Much of the comment on David Cameron's car crash of an interview with Gay Times on Channel Four last night has focused on his confusion over gay equality.
The Conservative record on gay rights in the 80s and 90s was indeed truly abysmal. I don't doubt David Cameron's genuineness in trying to move his party into at least the twentieth century on this issue, and in repudiating his party's actions over Section 28, but equally I'm sure it's an uphill struggle in many cases.
But what stood out from the interview for me was his confusion, not over gay issues, but over something that remains far more of a problem for the Conservatives - Europe. It's not so much an 'elephant in the room' for the Tories, as a tiger in their kitchen, temporarily if flimsily confined but lurking ready to pounce if they try so much as the equivalent of making a cup of tea.
Cameron made two assertions about Europe which really don't seem to me to stand up to scrutiny. The first assertion was his abnegation as party leader of any responsibility over the actions of his party's MEPs: "I don't routinely look at their voting behaviour", he told interviewer Martin Popplewell.
This, for a party that routinely rails at the European Union - rightly or wrongly - for the actions of its politicians and its officialdom, seems to me to be an extraordinary admission. What is the point of the Conservative Party sending MEPs to Brussels if the leader of their party takes no interest in what they do when they are there? And what is the point of him washing his hands of his MEP colleagues' actions, and then complaining loud and long about the decisions taken by the body on which they sit?
The second assertion was in response to the interviewer's probing of the Conservatives' choice of partner in Europe. Cameron's decision last year to pull the Conservative Party out of the centre-right European People's Party, and ally it with extreme right wing MEPs in the European Parliament, was a controversial one - not least among his MEPs themselves, who recognised the damage it would do, not only to the Conservatives' reputation but also to their influence in Europe. It prompted the decision of the former leader of the Conservative MEPs, Edward McMillan-Scott, to leave the Conservative group in the European Parliament, and then, earlier this month, to join the Liberal Democrats.

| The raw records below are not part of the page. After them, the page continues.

Relaxed structures from a DFT study of an adlayer of chd on Ru(10-15)

They can include metastable forms and reference structures, such as a clean host or a free molecule. Learned potentials proposed many of the starting structures, and made any amorphous part.

A slab (C30H40Ru100), relaxed in rev-vdW-DF2 with the first 50 atoms held:
170
Lattice="14.2115 0 0 -6.4626 11.9131 0 0 0 25" pbc="T T F"
Ru 7.378 0.919 6
Ru 6.086 3.301 6
Ru 4.793 5.684 6
Ru 3.501 8.067 6
Ru 2.208 10.449 6
Ru 0.273 0.148 6.134
Ru -1.02 2.53 6.134
Ru -2.312 4.913 6.134
Ru -3.605 7.296 6.134
Ru -4.897 9.678 6.134
Ru 4.793 1.058 6.803
Ru 3.501 3.441 6.803
Ru 2.208 5.824 6.803
Ru 0.916 8.206 6.803
Ru -0.377 10.589 6.803
Ru 11.899 0.287 6.937
Ru 10.607 2.67 6.937
Ru 9.314 5.053 6.937
Ru 8.022 7.435 6.937
Ru 6.729 9.818 6.937
Ru 2.208 1.198 7.607
Ru 0.916 3.581 7.607
Ru -0.377 5.963 7.607
Ru -1.669 8.346 7.607
Ru -2.962 10.729 7.607
Ru 9.314 0.427 7.741
Ru 8.022 2.81 7.741
Ru 6.729 5.192 7.741
Ru 5.437 7.575 7.741
Ru 4.144 9.957 7.741
Ru -0.377 1.338 8.411
Ru -1.669 3.72 8.411
Ru -2.962 6.103 8.411
Ru -4.254 8.485 8.411
Ru -5.547 10.868 8.411
Ru 6.729 0.567 8.544
Ru 5.437 2.949 8.544
Ru 4.144 5.332 8.544
Ru 2.852 7.714 8.544
Ru 1.559 10.097 8.544
Ru 11.25 1.477 9.214
Ru 9.957 3.86 9.214
Ru 8.665 6.242 9.214
Ru 7.372 8.625 9.214
Ru 6.08 11.008 9.214
Ru 4.144 0.706 9.348
Ru 2.852 3.089 9.348
Ru 1.559 5.471 9.348
Ru 0.267 7.854 9.348
Ru -1.026 10.237 9.348
Ru 8.67 1.624 10.029
Ru 7.374 3.998 10.01
Ru 6.07 6.392 10.014
Ru 4.793 8.767 10.021
Ru 3.491 11.149 10.015
Ru 1.564 0.853 10.115
Ru 0.278 3.232 10.124
Ru -1.018 5.613 10.125
Ru -2.31 7.995 10.111
Ru -3.59 10.385 10.123
Ru 6.083 1.756 10.774
Ru 4.775 4.132 10.776
Ru 3.486 6.525 10.793
Ru 2.186 8.909 10.797
Ru 0.908 11.29 10.776
Ru 13.182 0.967 10.94
Ru 11.869 3.365 10.935
Ru 10.587 5.751 10.938
Ru 9.307 8.115 10.955
Ru 7.996 10.525 10.969
Ru 3.476 1.881 11.646
Ru 0.895 6.648 11.615
Ru -0.41 9.037 11.643
Ru -1.69 11.418 11.601
Ru 10.589 1.13 11.709
Ru 9.295 3.502 11.715
Ru 2.175 4.281 11.661
Ru 8.012 5.868 11.685
Ru 5.403 10.678 11.704
Ru 6.69 8.243 11.76
Ru 0.877 2.059 12.324
Ru -0.437 4.382 12.329
Ru -1.692 6.776 12.319
Ru -2.989 9.202 12.316
Ru -4.245 11.53 12.319
Ru 7.966 1.24 12.487
Ru 6.669 3.622 12.46
Ru 5.388 5.999 12.495
Ru 2.785 10.766 12.469
Relaxed structures: F-43m CuI(100) on Pnma Sb2Se3(100)

8 cells of CuI(100) on 3 of Sb2Se3(100), with [001] along [001]; the film is strained by +0.0% and −2.8% in the plane and +2.2% along its normal. The learned potential PET-MAD placed the film on the substrate, for up to three pairs of terminations. DFT then relaxed up to 6 Å on each side of the interface, with the rest of the substrate held and the rest of the film rigid, and the same atoms of each slab alone.

The interface (56 Cu, 56 I, 48 Sb and 72 Se atoms), relaxed in r2SCAN+rVV10:
232
Lattice="0 11.6356 0 -11.9745 0 0 0 0 57.6" pbc="T T F"
Se -10.981 2.22 6.553
Se -6.989 2.22 6.553
Se -2.998 2.22 6.553
Sb -8.989 0.526 7.425
Sb -4.997 0.526 7.425
Sb -1.006 0.526 7.425
Se -8.986 5.281 7.37
Se -4.995 5.281 7.37
Se -1.004 5.281 7.37
Se -10.977 10.084 8.549
Se -6.986 10.084 8.549
Se -2.994 10.084 8.549
Sb -10.982 4.043 8.615
Sb -6.991 4.043 8.615
Sb -2.999 4.043 8.615
Sb -8.986 7.879 9.531
Sb -4.995 7.879 9.531
Sb -1.004 7.879 9.531
Se -8.983 1.492 9.803
Se -4.991 1.492 9.803
Se -1 1.492 9.803
Se -10.981 6.416 10.634
Se -6.989 6.416 10.634
Se -2.998 6.416 10.634
Sb -10.982 11.212 10.877
Sb -6.99 11.212 10.877
Sb -2.999 11.212 10.877
Se -8.981 9.385 11.703
Se -4.989 9.385 11.703
Se -0.998 9.385 11.703
Se -10.977 3.567 12.657
Se -6.985 3.567 12.657
Se -2.994 3.567 12.657
Sb -8.981 5.378 13.436
Sb -4.989 5.378 13.436
Sb -0.998 5.378 13.436
Se -8.981 0.633 13.648
Se -4.989 0.633 13.648
Se -0.998 0.633 13.648
Se -10.977 7.304 14.538
Se -6.985 7.304 14.538
Se -2.994 7.304 14.538
Sb -10.977 1.996 14.818

Relaxed structures: Ga2AlP2Sb

In Ga2AlP2Sb, every Ga atom was replaced by B or In. Each began in the structure of Ga2AlP2Sb, and the atoms and the lattice relaxed within its symmetry.

Ga2AlP2Sb (P3m1), relaxed in LDA (Quantum ESPRESSO):
{"group": "P3m1", "cell": {"a": 3.976, "c": 9.752}, "sites": [["Al", "1a", 0, 0, 0.6675], ["Ga", "1b", "1/3", "2/3", 0.9788], ["Ga", "1c", "2/3", "1/3", 0.3527], ["P", "1a", 0, 0, 0.4261], ["P", "1b", "1/3", "2/3", 0.7396], ["Sb", "1c", "2/3", "1/3", 0.0854]]}

B2AlP2Sb (P3m1), relaxed in PBEsol (VASP):
{"group": "P3m1", "cell": {"a": 3.587, "c": 8.959}, "sites": [["Al", "1a", 0, 0, 0.6664], ["B", "1b", "1/3", "2/3", 0.9916], ["B", "1c", "2/3", "1/3", 0.3362], ["P", "1a", 0, 0, 0.4012], ["P", "1b", "1/3", "2/3", 0.7733], ["Sb", "1c", "2/3", "1/3", 0.0814]]}

B2AlP2Sb (P3m1), relaxed in LDA (Quantum ESPRESSO):
{"group": "P3m1", "cell": {"a": 3.56, "c": 8.892}, "sites": [["Al", "1a", 0, 0, 0.6662], ["B", "1b", "1/3", "2/3", 0.992], ["B", "1c", "2/3", "1/3", 0.3359], ["P", "1a", 0, 0, 0.401], ["P", "1b", "1/3", "2/3", 0.7734], ["Sb", "1c", "2/3", "1/3", 0.0815]]}

In2AlP2Sb (P3m1), relaxed in PBEsol (VASP):
{"group": "P3m1", "cell": {"a": 4.197, "c": 10.377}, "sites": [["Al", "1a", 0, 0, 0.6661], ["In", "1b", "1/3", "2/3", 0.9715], ["In", "1c", "2/3", "1/3", 0.3585], ["P", "1a", 0, 0, 0.4385], ["P", "1b", "1/3", "2/3", 0.7265], ["Sb", "1c", "2/3", "1/3", 0.089]]}

In2AlP2Sb (P3m1), held on the lattice of Ga2AlP2Sb, relaxed in PBEsol (VASP):
{"group": "P3m1", "cell": {"a": 4.012, "c": 9.842}, "sites": [["Al", "1a", 0, 0, 0.6709], ["In", "1b", "1/3", "2/3", 0.9662], ["In", "1c", "2/3", "1/3", 0.3621], ["P", "1a", 0, 0, 0.4397], ["P", "1b", "1/3", "2/3", 0.7193], ["Sb", "1c", "2/3", "1/3", 0.0918]]}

Cameron told Gay Times yesterday that "we would never ally with parties [in the European Parliament] whose views stepped beyond the pale". This can only mean that he regards the policies of his new European partners in the right-wing European Conservatives and Reformists group as acceptable.
The leader of that new group, Polish MEP Michał Kamiński, has been accused of antisemitism and homophobia, which he denies. The Latvian party 'For Fatherland and Freedom', also in Cameron's new group in Europe, has been criticised for commemorating Latvian Waffen SS soldiers.
If we are to believe Cameron, these views are not 'beyond the pale'. This can only end badly.